Only lines containing the string "strained" belong in the answer; copy all of them from the entries.

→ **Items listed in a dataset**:
↓

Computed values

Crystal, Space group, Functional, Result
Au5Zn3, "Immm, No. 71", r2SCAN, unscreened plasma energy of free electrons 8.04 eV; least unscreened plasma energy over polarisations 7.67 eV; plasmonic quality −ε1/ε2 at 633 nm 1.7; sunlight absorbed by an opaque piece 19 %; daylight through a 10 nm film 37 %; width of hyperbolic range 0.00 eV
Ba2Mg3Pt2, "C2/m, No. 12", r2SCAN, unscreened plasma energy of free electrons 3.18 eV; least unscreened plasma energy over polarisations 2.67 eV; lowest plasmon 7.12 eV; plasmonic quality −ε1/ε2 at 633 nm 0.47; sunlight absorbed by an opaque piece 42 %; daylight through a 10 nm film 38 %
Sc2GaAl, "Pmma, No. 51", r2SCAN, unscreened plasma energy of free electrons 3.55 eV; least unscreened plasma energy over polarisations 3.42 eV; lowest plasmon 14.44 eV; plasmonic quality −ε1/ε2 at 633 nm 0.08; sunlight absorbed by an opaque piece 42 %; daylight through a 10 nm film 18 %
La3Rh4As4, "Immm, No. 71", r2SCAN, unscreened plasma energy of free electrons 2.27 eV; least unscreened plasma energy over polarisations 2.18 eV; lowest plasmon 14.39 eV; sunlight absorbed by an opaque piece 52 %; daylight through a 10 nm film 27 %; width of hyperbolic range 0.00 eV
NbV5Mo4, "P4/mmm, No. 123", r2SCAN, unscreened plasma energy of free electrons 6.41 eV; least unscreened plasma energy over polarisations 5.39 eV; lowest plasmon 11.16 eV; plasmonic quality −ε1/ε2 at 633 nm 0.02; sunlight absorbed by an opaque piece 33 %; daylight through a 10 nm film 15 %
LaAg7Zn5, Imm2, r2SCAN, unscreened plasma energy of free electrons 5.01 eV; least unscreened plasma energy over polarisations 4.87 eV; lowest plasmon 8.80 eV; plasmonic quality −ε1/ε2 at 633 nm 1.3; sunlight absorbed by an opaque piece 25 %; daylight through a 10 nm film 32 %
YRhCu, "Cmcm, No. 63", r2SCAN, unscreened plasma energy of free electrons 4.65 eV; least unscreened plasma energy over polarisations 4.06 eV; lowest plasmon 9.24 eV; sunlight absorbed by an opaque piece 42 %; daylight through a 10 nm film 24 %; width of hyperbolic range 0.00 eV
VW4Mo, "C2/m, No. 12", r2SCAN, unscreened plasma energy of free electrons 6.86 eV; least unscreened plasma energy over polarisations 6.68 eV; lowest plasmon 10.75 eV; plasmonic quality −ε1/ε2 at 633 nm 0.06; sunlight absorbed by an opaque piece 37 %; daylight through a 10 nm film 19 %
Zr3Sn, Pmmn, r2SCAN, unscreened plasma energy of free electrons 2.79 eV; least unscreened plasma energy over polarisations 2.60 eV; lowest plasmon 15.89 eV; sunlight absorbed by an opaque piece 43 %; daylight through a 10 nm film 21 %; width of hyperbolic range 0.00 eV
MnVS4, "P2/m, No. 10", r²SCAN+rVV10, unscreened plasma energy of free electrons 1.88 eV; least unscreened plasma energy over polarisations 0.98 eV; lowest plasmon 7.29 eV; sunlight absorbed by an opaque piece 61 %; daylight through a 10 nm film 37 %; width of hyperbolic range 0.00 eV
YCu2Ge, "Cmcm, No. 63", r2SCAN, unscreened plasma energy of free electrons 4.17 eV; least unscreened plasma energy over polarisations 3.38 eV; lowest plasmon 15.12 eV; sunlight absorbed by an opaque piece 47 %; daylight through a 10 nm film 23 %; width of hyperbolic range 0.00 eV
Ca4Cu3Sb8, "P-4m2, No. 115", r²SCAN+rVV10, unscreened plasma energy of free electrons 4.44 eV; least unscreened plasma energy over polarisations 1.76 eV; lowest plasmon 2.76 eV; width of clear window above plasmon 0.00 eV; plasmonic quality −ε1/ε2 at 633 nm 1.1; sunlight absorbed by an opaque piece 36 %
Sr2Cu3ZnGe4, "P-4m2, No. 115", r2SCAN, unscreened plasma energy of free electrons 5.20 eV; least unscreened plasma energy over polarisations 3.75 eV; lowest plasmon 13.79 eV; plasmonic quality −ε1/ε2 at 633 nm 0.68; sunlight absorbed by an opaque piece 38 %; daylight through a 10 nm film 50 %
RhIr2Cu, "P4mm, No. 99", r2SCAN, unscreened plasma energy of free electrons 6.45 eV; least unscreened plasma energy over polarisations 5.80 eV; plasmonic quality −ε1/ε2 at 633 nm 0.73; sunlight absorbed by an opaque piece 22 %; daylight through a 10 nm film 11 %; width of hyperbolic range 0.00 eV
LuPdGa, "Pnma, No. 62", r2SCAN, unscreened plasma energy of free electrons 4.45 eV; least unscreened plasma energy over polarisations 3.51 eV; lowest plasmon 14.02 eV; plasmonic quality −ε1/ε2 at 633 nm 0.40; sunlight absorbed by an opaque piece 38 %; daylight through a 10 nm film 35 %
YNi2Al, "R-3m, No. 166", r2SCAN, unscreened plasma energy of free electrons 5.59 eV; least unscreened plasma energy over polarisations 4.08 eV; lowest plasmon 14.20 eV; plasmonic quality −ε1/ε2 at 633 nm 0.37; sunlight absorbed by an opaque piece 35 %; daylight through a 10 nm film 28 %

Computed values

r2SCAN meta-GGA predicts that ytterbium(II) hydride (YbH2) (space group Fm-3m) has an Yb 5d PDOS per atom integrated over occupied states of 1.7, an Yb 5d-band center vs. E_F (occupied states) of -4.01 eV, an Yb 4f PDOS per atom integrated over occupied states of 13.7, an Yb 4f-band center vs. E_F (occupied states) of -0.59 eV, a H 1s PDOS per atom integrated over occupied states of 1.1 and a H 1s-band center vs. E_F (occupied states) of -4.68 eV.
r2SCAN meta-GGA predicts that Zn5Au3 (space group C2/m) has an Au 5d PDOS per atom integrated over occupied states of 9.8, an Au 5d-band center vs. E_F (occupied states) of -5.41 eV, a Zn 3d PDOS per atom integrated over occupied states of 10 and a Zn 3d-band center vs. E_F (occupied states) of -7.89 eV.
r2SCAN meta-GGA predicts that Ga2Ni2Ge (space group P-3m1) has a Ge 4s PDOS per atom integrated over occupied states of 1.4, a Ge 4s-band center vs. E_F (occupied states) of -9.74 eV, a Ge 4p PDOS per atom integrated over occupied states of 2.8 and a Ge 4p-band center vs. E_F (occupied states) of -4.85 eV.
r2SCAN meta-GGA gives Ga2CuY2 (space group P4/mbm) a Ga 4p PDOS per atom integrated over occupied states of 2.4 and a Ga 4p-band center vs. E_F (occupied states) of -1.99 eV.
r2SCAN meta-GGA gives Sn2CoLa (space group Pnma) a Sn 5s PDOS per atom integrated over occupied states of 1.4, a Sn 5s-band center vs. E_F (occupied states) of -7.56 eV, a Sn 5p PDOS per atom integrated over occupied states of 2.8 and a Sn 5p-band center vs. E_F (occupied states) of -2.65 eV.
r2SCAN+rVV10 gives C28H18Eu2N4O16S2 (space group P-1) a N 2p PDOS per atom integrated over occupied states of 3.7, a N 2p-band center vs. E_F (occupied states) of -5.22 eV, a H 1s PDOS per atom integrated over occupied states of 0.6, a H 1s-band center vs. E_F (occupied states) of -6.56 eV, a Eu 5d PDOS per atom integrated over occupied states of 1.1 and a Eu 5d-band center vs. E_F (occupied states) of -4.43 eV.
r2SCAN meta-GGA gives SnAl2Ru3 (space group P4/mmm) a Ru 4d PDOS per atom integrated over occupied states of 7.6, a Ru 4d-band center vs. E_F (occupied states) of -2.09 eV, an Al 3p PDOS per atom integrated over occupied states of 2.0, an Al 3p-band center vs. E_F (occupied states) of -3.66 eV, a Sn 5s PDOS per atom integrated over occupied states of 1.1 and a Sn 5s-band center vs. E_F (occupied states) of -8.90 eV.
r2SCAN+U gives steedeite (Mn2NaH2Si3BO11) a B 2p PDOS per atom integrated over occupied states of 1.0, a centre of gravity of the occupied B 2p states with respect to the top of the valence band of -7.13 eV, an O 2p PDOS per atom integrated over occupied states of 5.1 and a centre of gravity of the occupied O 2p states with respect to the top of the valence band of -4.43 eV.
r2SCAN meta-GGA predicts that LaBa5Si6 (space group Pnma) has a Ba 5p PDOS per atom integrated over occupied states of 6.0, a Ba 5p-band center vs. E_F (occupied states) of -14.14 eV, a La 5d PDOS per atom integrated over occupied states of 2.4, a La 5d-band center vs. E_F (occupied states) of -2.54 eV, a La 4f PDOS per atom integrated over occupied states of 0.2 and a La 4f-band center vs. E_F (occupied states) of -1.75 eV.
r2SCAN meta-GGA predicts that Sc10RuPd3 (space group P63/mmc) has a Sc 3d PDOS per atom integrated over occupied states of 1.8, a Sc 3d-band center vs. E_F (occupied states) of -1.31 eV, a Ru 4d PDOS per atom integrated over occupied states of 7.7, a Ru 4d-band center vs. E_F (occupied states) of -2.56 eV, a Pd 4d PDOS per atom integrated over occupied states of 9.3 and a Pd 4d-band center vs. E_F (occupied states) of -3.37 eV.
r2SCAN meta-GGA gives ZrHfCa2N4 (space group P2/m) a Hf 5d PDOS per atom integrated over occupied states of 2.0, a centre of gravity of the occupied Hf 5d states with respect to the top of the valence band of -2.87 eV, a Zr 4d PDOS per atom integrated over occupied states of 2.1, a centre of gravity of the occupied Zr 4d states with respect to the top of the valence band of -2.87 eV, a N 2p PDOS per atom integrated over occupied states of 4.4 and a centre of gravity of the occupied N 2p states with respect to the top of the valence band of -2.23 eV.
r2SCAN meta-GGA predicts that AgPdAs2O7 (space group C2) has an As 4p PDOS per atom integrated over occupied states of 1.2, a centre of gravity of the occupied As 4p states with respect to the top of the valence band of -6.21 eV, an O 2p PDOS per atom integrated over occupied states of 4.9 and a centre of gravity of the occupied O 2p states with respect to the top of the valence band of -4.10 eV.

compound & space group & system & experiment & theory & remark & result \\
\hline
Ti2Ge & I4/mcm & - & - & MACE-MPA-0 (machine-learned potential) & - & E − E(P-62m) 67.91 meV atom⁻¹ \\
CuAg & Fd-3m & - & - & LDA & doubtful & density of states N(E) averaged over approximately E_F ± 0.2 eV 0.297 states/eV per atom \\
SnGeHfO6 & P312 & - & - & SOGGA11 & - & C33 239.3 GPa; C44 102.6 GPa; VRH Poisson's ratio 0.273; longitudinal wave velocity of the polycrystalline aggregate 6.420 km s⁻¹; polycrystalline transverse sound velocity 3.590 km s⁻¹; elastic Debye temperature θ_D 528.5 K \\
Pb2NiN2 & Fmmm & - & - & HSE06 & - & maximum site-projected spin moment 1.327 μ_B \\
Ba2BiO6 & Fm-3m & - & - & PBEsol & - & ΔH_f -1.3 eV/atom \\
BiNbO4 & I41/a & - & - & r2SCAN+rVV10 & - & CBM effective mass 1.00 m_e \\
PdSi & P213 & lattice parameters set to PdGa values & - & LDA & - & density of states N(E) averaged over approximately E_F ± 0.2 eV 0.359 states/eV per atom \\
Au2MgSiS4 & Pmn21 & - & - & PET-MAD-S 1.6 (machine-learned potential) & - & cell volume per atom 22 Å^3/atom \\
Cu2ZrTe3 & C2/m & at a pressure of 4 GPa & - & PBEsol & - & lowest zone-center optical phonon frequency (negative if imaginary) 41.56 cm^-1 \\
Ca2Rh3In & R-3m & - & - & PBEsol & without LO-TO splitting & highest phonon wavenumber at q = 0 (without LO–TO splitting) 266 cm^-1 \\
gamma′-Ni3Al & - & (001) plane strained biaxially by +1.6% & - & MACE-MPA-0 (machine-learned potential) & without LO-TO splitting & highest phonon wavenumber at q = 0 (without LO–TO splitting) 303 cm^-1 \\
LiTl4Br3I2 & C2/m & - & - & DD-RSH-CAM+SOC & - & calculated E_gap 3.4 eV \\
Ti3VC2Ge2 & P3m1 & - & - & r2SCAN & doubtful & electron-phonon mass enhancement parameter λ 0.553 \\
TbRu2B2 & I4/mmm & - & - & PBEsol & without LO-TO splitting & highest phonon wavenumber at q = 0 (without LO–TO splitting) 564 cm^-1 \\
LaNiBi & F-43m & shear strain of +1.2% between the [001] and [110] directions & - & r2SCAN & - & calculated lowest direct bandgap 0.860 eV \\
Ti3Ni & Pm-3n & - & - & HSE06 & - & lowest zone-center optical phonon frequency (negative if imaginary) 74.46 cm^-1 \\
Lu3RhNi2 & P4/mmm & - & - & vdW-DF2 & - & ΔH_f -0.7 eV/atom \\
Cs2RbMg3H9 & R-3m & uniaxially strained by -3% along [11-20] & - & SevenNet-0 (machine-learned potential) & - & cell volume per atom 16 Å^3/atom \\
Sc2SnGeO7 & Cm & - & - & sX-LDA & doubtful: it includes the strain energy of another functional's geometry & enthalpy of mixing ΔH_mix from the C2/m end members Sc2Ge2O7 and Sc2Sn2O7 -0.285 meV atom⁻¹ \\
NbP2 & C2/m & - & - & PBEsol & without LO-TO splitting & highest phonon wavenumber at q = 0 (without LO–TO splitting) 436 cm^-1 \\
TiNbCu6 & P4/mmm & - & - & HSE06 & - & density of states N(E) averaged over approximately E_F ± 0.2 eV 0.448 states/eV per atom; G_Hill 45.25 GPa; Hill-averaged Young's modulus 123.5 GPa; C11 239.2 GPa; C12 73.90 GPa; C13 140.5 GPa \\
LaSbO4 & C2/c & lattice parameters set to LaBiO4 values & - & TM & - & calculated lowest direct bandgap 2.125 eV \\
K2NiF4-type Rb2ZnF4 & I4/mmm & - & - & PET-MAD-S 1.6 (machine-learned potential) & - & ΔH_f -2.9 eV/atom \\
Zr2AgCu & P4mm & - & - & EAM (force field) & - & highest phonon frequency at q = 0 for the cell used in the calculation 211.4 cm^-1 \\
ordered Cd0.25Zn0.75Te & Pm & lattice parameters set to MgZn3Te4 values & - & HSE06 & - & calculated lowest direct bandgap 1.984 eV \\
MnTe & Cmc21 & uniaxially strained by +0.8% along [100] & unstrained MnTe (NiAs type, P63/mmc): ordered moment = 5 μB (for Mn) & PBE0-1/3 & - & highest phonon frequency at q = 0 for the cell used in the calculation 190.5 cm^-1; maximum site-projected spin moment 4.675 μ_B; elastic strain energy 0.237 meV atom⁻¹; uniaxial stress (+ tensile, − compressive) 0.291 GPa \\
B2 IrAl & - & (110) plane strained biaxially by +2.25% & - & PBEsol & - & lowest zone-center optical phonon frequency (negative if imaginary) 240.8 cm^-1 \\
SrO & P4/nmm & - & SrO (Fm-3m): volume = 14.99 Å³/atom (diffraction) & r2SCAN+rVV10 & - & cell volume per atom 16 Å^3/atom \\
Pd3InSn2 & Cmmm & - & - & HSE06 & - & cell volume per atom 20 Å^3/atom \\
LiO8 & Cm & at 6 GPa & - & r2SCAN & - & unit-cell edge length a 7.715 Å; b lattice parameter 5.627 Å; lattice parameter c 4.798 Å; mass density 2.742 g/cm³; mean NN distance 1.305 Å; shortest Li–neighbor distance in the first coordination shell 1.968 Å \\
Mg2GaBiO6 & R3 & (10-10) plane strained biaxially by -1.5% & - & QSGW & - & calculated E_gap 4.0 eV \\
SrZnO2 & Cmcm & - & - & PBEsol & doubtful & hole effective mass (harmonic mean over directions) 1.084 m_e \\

↑

→ **Solved exercise**:
gamma′-Ni3Al & - & (001) plane strained biaxially by +1.6% & - & MACE-MPA-0 (machine-learned potential) & without LO-TO splitting & highest phonon wavenumber at q = 0 (without LO–TO splitting) 303 cm^-1 \\
Cs2RbMg3H9 & R-3m & uniaxially strained by -3% along [11-20] & - & SevenNet-0 (machine-learned potential) & - & cell volume per atom 16 Å^3/atom \\
MnTe & Cmc21 & uniaxially strained by +0.8% along [100] & unstrained MnTe (NiAs type, P63/mmc): ordered moment = 5 μB (for Mn) & PBE0-1/3 & - & highest phonon frequency at q = 0 for the cell used in the calculation 190.5 cm^-1; maximum site-projected spin moment 4.675 μ_B; elastic strain energy 0.237 meV atom⁻¹; uniaxial stress (+ tensile, − compressive) 0.291 GPa \\
B2 IrAl & - & (110) plane strained biaxially by +2.25% & - & PBEsol & - & lowest zone-center optical phonon frequency (negative if imaginary) 240.8 cm^-1 \\
Mg2GaBiO6 & R3 & (10-10) plane strained biaxially by -1.5% & - & QSGW & - & calculated E_gap 4.0 eV \\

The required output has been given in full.